Our BA and BC quote for today is from Jamaican political and civil leader Marcus Garvey. He said, "We profess to live in the atmosphere of Christianity, yet our acts are as barbarous as if we never knew Christ. He taught us to love, yet we hate; to forgive, yet we revenge; to be merciful, yet we condemn and punish, and still we are Christians…. To be a true Christian one must be like Christ and practice Christianity."

In this podcast, we will be using as our texts From Slavery to Freedom, by John Hope Franklin, The Negro Church in America/The Black Church Since Frazier by E. Franklin Frazier and C. Eric Lincoln and The Black Church In The U.S. by William A. Banks.

Let’s begin with John Hope Franklin’s book, From Slavery to Freedom as he deals with how African servitude moved toward becoming African slavery in colonial America:

As time went on Virginia fell behind in satisfying the labor needs of the colony with Indians and indentured servants. It was then that the colonists began to give serious thought to the "perpetual servitude" of blacks. Virginians began to see what neighboring islands in the Caribbean had already recognized, namely, that blacks could not easily escape without being identified; that they could be disciplined, even punished, with impunity since they were not Christians; and that the supply was apparently inexhaustible. Black labor was precisely what Virginia needed in order to speed up the clearing of the forests and the cultivation of larger and better tobacco crops. All that was required was legislative approval of a practice in which many Virginians were already engaged. Indeed, by 1640, some Africans in Virginia had become bond servants for life. The distinction between black and white servants was becoming well established. In that year, when three runaway servants, two white and one black, were recaptured, the court ordered the white servants to serve their master one additional year. The black servant, however, was ordered "to serve his said master or his assigns for the time of his natural life here or elsewhere." Thus, within the first generation of Virginia's existence, African servitude was well on the way to becoming African slavery. 

Now, our main topic for today is titled, "The Religion of the Slaves: The Loss of Social Cohesion". Frazier writes:

It is evident that the manner in which Negroes were captured and enslaved and inducted into the plantation regime tended to loosen all social bonds among them and to destroy the traditional basis of social cohesion. In addition, the organization of labor and the system of social control and discipline on the plantation both tended to prevent the development of social cohesion either on the basis of whatever remnants of African culture might have survived or on the basis of the Negroes' role in the plantation economy. Although the Negroes were organized in work gangs, labor lost its traditional African meaning as a cooperative undertaking with communal significance. In fact, there was hardly a community among the slaves despite the fact that on the larger plantations there were slave quarters. These slave quarters were always under the surveillance of the overseer. On the smaller plantations which included, as we have seen, the majority of the plantations, the association between master and slave became the basis of a new type of social cohesion.

TRY IT –
Answer from the podcast excerpt above:
1. Who gave the quote that opens the excerpt?
2. In the 1640 case of three recaptured runaway servants, how much longer were the two white servants ordered to serve their master?
3. On the smaller plantations, what became the basis of a new type of social cohesion?

INFORMATION SHOWN –
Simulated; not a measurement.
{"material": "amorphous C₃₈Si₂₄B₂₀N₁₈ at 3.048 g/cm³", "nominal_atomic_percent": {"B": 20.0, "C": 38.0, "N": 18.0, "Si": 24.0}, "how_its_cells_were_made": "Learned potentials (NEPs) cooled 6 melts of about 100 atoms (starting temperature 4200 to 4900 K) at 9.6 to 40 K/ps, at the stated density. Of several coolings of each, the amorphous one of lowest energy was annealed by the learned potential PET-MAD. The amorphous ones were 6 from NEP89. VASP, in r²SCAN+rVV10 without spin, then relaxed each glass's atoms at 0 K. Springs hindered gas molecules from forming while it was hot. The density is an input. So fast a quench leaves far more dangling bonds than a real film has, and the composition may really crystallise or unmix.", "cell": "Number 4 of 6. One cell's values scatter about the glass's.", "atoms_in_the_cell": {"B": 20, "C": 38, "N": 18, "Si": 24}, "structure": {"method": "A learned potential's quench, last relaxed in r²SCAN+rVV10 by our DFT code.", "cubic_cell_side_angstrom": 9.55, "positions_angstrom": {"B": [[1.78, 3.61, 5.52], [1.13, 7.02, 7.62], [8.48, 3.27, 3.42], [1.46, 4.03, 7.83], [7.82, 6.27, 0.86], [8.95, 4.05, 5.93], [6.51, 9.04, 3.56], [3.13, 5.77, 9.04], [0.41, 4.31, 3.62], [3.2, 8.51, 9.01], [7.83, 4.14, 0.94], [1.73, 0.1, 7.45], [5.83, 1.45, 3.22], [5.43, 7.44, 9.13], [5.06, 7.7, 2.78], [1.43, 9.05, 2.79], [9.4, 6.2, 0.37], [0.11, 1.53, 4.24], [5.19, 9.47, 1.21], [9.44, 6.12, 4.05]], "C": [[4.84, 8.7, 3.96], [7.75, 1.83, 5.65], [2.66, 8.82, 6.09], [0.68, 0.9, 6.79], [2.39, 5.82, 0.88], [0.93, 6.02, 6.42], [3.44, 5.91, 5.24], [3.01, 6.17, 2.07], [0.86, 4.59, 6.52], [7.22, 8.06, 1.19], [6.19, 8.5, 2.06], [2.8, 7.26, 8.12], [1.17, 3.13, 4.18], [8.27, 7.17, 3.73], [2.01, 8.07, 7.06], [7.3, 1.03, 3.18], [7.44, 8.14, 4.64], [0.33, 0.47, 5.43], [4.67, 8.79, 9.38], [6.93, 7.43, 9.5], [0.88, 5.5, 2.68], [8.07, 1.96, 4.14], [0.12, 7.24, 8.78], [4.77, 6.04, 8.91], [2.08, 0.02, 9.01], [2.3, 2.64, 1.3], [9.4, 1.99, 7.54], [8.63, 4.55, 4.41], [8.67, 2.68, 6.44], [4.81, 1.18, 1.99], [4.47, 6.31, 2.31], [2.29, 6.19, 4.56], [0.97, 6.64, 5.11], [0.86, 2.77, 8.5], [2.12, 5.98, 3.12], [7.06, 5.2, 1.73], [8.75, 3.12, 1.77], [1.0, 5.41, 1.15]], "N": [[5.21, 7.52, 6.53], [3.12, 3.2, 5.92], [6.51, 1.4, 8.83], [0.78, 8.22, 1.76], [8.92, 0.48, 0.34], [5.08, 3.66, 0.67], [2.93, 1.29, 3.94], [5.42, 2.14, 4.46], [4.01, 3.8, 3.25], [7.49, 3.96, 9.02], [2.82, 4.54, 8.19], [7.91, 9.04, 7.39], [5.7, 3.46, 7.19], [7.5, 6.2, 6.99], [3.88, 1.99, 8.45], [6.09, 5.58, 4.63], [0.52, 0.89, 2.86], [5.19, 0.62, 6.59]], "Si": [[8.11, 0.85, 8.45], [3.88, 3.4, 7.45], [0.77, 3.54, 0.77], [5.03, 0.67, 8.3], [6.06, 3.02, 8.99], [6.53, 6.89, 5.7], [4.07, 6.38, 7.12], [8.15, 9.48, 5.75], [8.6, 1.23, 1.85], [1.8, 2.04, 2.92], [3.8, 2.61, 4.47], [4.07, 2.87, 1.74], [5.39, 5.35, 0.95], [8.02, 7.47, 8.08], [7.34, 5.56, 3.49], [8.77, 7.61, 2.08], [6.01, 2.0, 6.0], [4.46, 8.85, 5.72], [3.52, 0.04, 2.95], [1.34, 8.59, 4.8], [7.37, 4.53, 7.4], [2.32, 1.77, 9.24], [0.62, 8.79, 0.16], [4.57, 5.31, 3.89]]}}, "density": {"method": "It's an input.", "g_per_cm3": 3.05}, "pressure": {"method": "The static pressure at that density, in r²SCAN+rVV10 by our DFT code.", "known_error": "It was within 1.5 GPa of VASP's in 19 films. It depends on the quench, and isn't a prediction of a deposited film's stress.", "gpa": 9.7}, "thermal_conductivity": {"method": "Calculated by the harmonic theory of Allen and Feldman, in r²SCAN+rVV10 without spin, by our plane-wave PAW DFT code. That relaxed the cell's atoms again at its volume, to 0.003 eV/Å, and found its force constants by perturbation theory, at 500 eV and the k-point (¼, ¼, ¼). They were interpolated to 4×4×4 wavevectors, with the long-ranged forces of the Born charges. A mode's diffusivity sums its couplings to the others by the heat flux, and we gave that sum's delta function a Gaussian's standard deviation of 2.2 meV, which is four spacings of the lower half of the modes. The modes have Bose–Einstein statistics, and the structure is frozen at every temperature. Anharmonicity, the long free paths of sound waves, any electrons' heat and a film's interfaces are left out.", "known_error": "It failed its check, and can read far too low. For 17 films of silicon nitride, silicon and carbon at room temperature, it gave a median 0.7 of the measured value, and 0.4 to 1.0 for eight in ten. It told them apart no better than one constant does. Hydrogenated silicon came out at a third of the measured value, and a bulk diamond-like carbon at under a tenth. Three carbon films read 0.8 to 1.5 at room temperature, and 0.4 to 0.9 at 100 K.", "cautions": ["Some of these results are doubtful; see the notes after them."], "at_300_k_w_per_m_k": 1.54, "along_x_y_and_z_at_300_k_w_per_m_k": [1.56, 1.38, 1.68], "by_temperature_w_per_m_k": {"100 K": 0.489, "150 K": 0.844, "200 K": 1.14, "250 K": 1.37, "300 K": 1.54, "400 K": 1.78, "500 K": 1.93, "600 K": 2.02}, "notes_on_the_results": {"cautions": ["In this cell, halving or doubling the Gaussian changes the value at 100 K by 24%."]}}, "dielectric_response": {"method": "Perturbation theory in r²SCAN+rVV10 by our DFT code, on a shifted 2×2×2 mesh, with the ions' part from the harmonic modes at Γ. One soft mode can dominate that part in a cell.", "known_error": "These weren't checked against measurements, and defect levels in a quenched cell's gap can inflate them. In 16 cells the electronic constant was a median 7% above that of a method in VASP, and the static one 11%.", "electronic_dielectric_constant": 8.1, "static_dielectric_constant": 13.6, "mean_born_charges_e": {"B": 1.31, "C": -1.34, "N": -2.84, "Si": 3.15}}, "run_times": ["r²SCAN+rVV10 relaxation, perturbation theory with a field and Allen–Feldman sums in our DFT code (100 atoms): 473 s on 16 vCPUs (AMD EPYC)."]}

EXERCISE SOLUTION –
1. Marcus Garvey.
2. One additional year.
3. The association between master and slave.